Within the listing, each line that has the string "plane" should be copied.

--- ENTRIES SUPPLIED Enclosed Below ---

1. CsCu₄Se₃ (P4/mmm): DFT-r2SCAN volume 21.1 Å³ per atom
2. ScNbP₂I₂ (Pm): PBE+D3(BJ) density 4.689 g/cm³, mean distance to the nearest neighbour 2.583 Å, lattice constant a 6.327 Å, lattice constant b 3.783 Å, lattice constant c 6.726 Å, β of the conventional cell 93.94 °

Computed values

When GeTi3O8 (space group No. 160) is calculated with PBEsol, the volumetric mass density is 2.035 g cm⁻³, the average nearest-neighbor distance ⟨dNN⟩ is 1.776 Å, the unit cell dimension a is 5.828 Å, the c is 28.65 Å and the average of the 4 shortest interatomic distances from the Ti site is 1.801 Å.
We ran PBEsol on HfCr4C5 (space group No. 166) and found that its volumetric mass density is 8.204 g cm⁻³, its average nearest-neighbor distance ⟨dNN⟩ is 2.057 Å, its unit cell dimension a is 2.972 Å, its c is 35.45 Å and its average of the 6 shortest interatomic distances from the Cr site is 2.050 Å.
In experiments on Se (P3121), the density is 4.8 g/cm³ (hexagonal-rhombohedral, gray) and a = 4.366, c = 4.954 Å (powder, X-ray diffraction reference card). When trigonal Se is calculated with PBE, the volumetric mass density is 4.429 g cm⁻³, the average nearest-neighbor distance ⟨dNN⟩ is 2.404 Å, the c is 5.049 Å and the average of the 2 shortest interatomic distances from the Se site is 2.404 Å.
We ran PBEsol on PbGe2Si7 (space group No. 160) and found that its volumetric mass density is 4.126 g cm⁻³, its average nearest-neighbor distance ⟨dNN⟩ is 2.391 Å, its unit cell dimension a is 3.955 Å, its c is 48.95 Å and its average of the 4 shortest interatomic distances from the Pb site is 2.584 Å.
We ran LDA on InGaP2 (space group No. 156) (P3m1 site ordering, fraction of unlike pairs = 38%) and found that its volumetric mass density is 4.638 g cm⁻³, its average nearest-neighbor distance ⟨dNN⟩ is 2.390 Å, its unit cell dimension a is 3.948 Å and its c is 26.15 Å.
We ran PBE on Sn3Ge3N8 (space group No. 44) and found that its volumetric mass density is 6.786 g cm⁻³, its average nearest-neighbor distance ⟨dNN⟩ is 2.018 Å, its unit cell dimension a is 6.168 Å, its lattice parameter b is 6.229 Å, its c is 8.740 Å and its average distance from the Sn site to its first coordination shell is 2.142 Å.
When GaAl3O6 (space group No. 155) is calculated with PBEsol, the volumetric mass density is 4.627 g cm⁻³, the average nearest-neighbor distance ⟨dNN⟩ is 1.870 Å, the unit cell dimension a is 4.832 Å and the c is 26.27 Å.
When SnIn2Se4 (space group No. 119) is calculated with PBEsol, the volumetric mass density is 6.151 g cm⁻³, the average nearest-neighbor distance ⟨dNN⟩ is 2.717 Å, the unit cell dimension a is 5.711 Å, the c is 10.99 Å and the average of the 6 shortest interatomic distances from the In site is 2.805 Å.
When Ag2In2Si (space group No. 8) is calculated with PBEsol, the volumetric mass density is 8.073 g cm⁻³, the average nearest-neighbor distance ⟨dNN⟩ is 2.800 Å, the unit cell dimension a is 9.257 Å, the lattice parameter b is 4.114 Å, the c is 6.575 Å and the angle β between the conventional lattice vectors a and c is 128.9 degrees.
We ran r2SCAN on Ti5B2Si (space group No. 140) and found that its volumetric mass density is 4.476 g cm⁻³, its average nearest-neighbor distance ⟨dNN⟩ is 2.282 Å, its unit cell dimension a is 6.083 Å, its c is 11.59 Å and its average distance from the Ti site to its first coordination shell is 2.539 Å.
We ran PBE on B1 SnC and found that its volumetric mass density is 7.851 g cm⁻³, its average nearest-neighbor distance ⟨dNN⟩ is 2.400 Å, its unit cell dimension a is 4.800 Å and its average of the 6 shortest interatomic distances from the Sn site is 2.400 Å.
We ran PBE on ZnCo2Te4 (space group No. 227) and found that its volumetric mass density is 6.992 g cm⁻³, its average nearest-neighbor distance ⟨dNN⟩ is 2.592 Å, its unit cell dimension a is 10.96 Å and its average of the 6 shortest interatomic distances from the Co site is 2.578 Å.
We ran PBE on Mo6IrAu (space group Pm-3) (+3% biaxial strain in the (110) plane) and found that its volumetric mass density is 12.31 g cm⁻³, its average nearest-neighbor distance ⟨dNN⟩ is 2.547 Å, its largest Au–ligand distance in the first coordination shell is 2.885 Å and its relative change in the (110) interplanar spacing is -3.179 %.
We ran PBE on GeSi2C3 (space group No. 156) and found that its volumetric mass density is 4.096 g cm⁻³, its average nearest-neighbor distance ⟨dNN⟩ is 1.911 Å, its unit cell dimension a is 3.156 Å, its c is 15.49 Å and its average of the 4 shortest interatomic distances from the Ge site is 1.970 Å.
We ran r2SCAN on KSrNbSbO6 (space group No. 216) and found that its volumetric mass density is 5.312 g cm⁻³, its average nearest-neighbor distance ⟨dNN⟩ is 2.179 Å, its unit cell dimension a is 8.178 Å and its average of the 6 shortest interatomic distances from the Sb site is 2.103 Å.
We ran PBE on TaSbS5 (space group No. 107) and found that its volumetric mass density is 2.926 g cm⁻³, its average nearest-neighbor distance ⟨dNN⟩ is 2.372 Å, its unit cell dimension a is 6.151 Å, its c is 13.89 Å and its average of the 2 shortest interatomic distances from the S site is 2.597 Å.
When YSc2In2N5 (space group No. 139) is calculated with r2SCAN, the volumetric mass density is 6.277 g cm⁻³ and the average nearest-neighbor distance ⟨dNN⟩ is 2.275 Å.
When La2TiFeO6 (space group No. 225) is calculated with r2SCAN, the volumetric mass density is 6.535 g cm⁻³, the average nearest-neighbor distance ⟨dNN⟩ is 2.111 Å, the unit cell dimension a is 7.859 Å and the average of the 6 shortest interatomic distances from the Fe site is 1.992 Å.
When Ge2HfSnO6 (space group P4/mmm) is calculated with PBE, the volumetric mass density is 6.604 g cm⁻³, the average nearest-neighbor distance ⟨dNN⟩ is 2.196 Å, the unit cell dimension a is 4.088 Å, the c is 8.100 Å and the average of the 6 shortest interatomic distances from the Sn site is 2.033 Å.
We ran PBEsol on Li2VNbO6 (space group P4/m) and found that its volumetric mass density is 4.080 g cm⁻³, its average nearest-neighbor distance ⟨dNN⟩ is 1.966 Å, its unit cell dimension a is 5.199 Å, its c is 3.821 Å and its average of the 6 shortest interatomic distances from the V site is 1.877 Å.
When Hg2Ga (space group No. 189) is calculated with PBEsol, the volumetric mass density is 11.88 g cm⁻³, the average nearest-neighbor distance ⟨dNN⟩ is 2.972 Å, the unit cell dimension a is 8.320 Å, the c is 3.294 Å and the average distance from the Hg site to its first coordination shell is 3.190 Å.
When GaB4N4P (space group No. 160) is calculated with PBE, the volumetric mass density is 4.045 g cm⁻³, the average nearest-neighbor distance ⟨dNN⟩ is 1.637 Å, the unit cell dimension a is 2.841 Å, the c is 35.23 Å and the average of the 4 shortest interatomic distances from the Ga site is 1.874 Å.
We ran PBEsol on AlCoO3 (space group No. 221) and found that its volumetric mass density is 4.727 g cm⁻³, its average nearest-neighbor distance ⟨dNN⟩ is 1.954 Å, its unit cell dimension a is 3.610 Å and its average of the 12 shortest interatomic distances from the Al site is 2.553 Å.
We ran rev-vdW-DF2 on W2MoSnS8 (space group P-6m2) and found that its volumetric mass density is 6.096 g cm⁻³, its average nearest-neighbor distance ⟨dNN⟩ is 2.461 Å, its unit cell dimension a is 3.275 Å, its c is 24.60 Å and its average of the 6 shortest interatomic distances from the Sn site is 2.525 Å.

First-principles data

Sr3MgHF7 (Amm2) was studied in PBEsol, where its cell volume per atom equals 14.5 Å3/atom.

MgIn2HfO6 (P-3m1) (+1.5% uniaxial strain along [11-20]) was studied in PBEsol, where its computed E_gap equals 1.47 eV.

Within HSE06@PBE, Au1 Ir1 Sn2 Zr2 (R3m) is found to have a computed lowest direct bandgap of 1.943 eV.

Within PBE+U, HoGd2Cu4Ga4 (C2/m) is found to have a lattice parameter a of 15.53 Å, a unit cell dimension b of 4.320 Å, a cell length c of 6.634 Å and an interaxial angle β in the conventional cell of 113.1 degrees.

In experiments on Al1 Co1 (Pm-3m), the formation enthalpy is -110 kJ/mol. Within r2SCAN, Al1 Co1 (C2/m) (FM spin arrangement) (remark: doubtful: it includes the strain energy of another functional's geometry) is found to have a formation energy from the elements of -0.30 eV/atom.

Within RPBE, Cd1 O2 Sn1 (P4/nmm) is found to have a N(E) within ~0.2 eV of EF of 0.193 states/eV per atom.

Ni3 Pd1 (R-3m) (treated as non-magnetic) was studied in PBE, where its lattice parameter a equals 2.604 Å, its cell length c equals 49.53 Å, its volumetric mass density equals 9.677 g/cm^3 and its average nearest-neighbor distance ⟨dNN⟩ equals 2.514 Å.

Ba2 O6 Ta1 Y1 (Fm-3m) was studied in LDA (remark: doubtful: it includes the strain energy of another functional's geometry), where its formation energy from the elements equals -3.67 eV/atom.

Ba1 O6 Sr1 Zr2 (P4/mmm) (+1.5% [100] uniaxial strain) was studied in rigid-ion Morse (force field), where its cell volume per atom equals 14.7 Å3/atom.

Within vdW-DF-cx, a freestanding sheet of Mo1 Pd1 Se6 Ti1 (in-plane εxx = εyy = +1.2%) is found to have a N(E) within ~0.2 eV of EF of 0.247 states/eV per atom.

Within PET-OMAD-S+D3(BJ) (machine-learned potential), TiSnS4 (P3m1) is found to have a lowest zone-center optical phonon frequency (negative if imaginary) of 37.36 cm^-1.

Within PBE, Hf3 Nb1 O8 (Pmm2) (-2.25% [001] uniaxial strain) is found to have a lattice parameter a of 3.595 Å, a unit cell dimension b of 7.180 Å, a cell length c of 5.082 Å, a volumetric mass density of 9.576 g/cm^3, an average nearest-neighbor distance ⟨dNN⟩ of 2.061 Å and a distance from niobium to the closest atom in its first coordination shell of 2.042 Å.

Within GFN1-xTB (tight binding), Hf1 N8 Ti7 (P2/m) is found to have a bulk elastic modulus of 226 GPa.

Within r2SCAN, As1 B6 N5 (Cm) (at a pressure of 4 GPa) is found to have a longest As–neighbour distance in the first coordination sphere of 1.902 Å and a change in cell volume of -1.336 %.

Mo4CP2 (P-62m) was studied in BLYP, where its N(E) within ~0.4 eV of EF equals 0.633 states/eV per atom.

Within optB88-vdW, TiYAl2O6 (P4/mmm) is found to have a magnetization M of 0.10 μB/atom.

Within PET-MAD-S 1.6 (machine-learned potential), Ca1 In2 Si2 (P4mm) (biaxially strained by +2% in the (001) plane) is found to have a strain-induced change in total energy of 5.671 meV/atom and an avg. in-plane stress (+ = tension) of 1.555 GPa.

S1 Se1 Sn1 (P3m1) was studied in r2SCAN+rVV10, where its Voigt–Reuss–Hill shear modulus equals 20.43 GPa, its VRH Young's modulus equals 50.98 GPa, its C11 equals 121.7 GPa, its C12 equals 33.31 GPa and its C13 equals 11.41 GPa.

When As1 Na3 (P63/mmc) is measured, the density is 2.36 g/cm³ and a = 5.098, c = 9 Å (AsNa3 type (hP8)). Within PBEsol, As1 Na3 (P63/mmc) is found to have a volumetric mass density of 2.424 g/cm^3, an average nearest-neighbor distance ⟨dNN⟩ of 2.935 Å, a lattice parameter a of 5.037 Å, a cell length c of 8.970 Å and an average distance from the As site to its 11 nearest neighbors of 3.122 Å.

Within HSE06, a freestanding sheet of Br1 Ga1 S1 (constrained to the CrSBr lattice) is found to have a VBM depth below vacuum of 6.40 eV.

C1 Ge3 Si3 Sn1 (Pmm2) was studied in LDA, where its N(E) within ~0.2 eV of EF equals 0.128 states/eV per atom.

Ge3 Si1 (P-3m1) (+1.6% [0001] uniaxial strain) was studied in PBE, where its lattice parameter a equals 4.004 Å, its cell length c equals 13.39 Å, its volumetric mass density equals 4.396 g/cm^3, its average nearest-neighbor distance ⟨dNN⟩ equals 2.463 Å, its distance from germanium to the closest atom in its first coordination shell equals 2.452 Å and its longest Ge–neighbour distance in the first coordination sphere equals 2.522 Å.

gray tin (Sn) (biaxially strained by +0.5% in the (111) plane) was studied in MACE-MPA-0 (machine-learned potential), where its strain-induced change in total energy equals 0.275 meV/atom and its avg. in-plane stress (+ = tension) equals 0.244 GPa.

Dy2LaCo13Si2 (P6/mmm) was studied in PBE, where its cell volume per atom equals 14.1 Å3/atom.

--- End of Enclosed ENTRIES SUPPLIED ---

» ANSWER TO THIS TASK
We ran PBE on Mo6IrAu (space group Pm-3) (+3% biaxial strain in the (110) plane) and found that its volumetric mass density is 12.31 g cm⁻³, its average nearest-neighbor distance ⟨dNN⟩ is 2.547 Å, its largest Au–ligand distance in the first coordination shell is 2.885 Å and its relative change in the (110) interplanar spacing is -3.179 %.
Within vdW-DF-cx, a freestanding sheet of Mo1 Pd1 Se6 Ti1 (in-plane εxx = εyy = +1.2%) is found to have a N(E) within ~0.2 eV of EF of 0.247 states/eV per atom.
Within PET-MAD-S 1.6 (machine-learned potential), Ca1 In2 Si2 (P4mm) (biaxially strained by +2% in the (001) plane) is found to have a strain-induced change in total energy of 5.671 meV/atom and an avg. in-plane stress (+ = tension) of 1.555 GPa.
gray tin (Sn) (biaxially strained by +0.5% in the (111) plane) was studied in MACE-MPA-0 (machine-learned potential), where its strain-induced change in total energy equals 0.275 meV/atom and its avg. in-plane stress (+ = tension) equals 0.244 GPa.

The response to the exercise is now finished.